Because there is always more of the message with shows. They exist not only to present the technical work that those in the ateliers have been working on for months, but to connect with the consumer in a meaningful way. What are you trying to say? What has your process been like? What is making your creativity feel particularly charged right now? Whose ear do you want to whisper into? These are the questions we ask designers to answer for us when they send their looks down a runway. When the noise quiets and the celebrity fans’ screams die down, which melody is left, if at all?
Last year, for his Autumn Winter 22 collection, Giorgio Armani made the decision to hold a show in complete silence as a sign of respect to those in Ukraine, where, during the span of Milan Fashion Week, Russia had officially waged war on the neighbouring country. At the time, the message of solidarity was more important than whichever track Mr Armani and his team had planned for that particular show, and in turn, we were able to find a point of connection during a week that felt, at times, redundant in the scheme of things. Mr Armani’s sonic decision (or lack thereof) was directly informed by world events, but show music doesn’t always need to relate to something bigger than a collection to communicate what it needs to. Sometimes sound just needs to be arranged in the right way to signal who the girl of the season is. Take Nicolas Ghesquiere’s Autumn 23 Louis Vuitton show as a recent example, where models walked almost silently to the sounds of Paris. It was a soundscape of intermittent hurried footsteps, police sirens, the violin, cell phone ringtones and thunderstorms, and in a simple cacophony of sound, it became imminently clear that Ghesquiere had the French woman on his mind while making the collection. This is the impact that sound has on such presentations. So much so, that there was one fashion moment in particular, that went down in history for its use of sound.
In 1991, Michael Kors staged a runway show in a dilapidated loft in midtown during New York Fashion Week. Once the show began, and the music started thumping – a particularly heavy bass line was apparently the culprit – pieces of plaster started falling from the ceiling (into Suzie Menkes’ hair, no less), and the roof almost caved in onto the models and guests in attendance. It caused such a ruckus that it was deemed the moment that the central NYFW location of Bryant Park and the subsequent organisation of fashion week, was born.
It’s moments like these that leave us wondering where fashion might be today without sound, and how vital music has always been within the language of the landscape. How would it make us feel if we didn’t have these auditory filaments to bind us to meaning? What was the first show you recall whose sound probed the pleasure centre of your brain and brought you close to understanding why we do all of this?
Was it Florence Welch in the giant seashell at Chanel Spring Summer 2012? Jane Birkin in the audience at Gucci Spring Summer 2019? Sonic Youth at Marc Jacobs in 2009? Did BFRND’s techno-symphonic trance at any number of Demna’s Balenciaga shows inspire you to get lost in another identity, or was it Labrinth’s voice at the top of the Spanish Steps for Valentino Autumn 22 Haute Couture that helped you realise the significance of Pierpaolo Piccioli’s singular vision of the future of couture?

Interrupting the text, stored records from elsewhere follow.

DFT results

crystal	space group	case	method	result	lab value
HfTiCN	P3m1	-	DFT (PBEsol)	density of states N(E) averaged over approximately EF ± 0.2 eV 0.567 states/eV per atom; average Fermi velocity 3.239 10⁵ m/s; VRH shear modulus G 69.58 GPa; VRH-averaged elastic modulus E 190.0 GPa; elastic modulus C11 432.7 GPa; elastic modulus C12 145.1 GPa	-
BV₂	P3̄m1, trigonal	lattice fixed to that of CV₂	r2SCAN meta-GGA	density of states N(E) averaged over approximately EF ± 0.2 eV 0.608 states/eV per atom; average Fermi velocity 3.743 10⁵ m/s; isotropically averaged Drude plasma energy 4.765 eV; ab-plane unscreened plasma frequency 5.304 eV; intraband plasma energy for polarisation parallel to the c axis 3.441 eV; directionally averaged resistivity–mean free path product 8.775 10⁻¹⁶ Ω m²	-
omega-titanium	-	-	DFT (PBE)	density of states N(E) averaged over approximately EF ± 0.2 eV 0.984 states/eV per atom; average Fermi velocity 2.200 10⁵ m/s	-
TaSiB₂	R3̄m, rhombohedral	-	DFT (PBEsol)	density of states N(E) averaged over approximately EF ± 0.2 eV 0.505 states/eV per atom; average Fermi velocity 5.585 10⁵ m/s; isotropically averaged Drude plasma energy 6.662 eV; ab-plane unscreened plasma frequency 6.405 eV; intraband plasma energy for polarisation parallel to the c axis 7.150 eV; directionally averaged resistivity–mean free path product 7.261 10⁻¹⁶ Ω m²	-
B2 nickel monoaluminide	-	-	DFT (PBEsol)	density of states N(E) averaged over approximately EF ± 0.2 eV 0.414 states/eV per atom; average Fermi velocity 7.350 10⁵ m/s; VRH shear modulus G 77.81 GPa; VRH-averaged elastic modulus E 203.0 GPa; elastic modulus C11 221.8 GPa; elastic modulus C12 149.1 GPa	shear modulus 71.5 GPa (B2, 298 K), Young's modulus 190 GPa, C11 212 GPa, C12 143.2 GPa (single crystal)
TiP-type ZrAs	P63/mmc	at 4 GPa	r2SCAN+SOC	density of states N(E) averaged over approximately EF ± 0.2 eV 0.303 states/eV per atom	-
CuS	P63/mmc	-	DFT (PBE)	density of states N(E) averaged over approximately EF ± 0.2 eV 0.756 states/eV per atom; average Fermi velocity 4.391 10⁵ m/s	-
Zr₂HfC₃	I4/mmm, tetragonal	-	optB88-vdW	density of states N(E) averaged over approximately EF ± 0.2 eV 0.138 states/eV per atom	-
Nb	Im-3m	-	DFT (PBEsol)	density of states N(E) averaged over approximately EF ± 0.2 eV 1.478 states/eV per atom; average Fermi velocity 5.744 10⁵ m/s	-
SrPd₂Si₂	I4/mmm, tetragonal	lattice fixed to that of SrAg₂Si₂	DFT-LDA	density of states N(E) averaged over approximately EF ± 0.2 eV 0.536 states/eV per atom	-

We are becoming increasingly aware of music’s effects on the brain and the myriad ways that it can alter our neurology and the way we experience certain feelings. With this in mind, it begs the question: where would we find the feeling in fashion if not for the music? More importantly: where would we find the fun? What would we have to aid settling on the feeling of the season if sound were out of the equation? A humble piece of card scrawled with show notes? Our mere intellect?
“It’s moments like these that leave us wondering where fashion might be today without sound, and how vital music has always been within the language of the landscape.”
The ways in which music and fashion have influenced each other can be witnessed and traced back to practically every decade of the last century. From Flappers to Mods, Punk to Grunge, each era was defined by a musical landscape that acted as a cultural timestamp to how we understood the world to be, and how we wanted to be understood in turn. As we navigate the 2020s, the rise of the digital age, and the fall of subcultures and their influence on the trend cycle, we are left with the feeling that music’s link to fashion has never felt more important to preserve. For what can communicate feeling more succinctly than the bow of a violin or the sound of a synth? Try as they might, few expertly cut suits or clever accessories can offer the immediacy of feeling that sound can.
Tolstoy described it as the “shorthand of emotion,” and where shows are concerned, there couldn’t be a more valuable currency than the need to establish a direct dialogue with an audience. It echoes in our ears, paws at our hearts, allowing us to crawl between the notes and find the resonance of the message. Where is she going? Who does she want to be? What does she want to say? Listen, and you’ll find the answer in the anthem.